Zvyagintsev, whose biting social drama "Leviathan" was nominated for an Oscar last year, argued that the state effectively censors the arts by limiting funding for only projects it approves.

The director said he was responding to comments by President Vladimir Putin's spokesman Dmitry Peskov that while censorship is unacceptable, the commissioning of arts projects made with state funds does not fall under this category.

"We say it's censorship, they say it's a state commission," he wrote, saying that cinema and other arts are dependent on state funding to survive.

Zvyagintsev has become one of Russia's best known directors abroad since he won the Golden Lion at the Venice film festival with his debut film "The Return" in 2003. 

"Leviathan" was made with funding from the Russian culture ministry, but Minister Vladimir Medinsky said he disliked it. For Russian screenings, all the swear words had to be beeped out under a new law.

Russia's constitution bans censorship but the culture ministry has returned to a Soviet-style system where it commissions films on specific topics such as World War II or sport and says it funds projects that are in the "national interests." 

State officials "give the author a topic and control its 'correct' embodiment in art," Zvyagintsev said, calling the result "a talentless miserable lie."

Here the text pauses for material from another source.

Computed values

the aqueous cleavage of the Si-N bond of Si(OH)3-NH2 (a cluster model of silicon nitride) by water (helped by NH4⁺) (associative attack at 1 molar etchant, with 3 more water molecules included explicitly) was studied in LC-ωPBE-D3(BJ)/SMD//B3LYP-D4 (remark: this method missed its lab check; the change with temperature is unreliable; ωB97M-V's Si-N barriers are far below those from measured etch rates), where its log10 k (Eyring, per bond, k in s⁻¹, 80 °C, 1 M etchant) equals 5.9.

State commissions also take decisions on whether to fund specific projects and have rejected some that touch on risky or political topics.

Zvyagintsev argued that the government is distributing the public's money and not its personal funds and "it's not the artist obliged to the state, but the state that owes a debt to the artist."

Censorship has hit the headlines recently with renowned Moscow theatre director Konstantin Raikin delivering a widely discussed speech Monday describing ignorant arts officials dictating to him and warning of the risk of a return to "Stalin's times." 

Recently across Russia, groups of conservative activists citing patriotic and Orthodox Christian views have used threats and vandalism to halt theatrical stagings and exhibitions, with authorities seemingly standing by.

Zvyagintsev condemned such attacks as "monstrous", suggesting that the authorities condone such radical activists because they share the same agenda.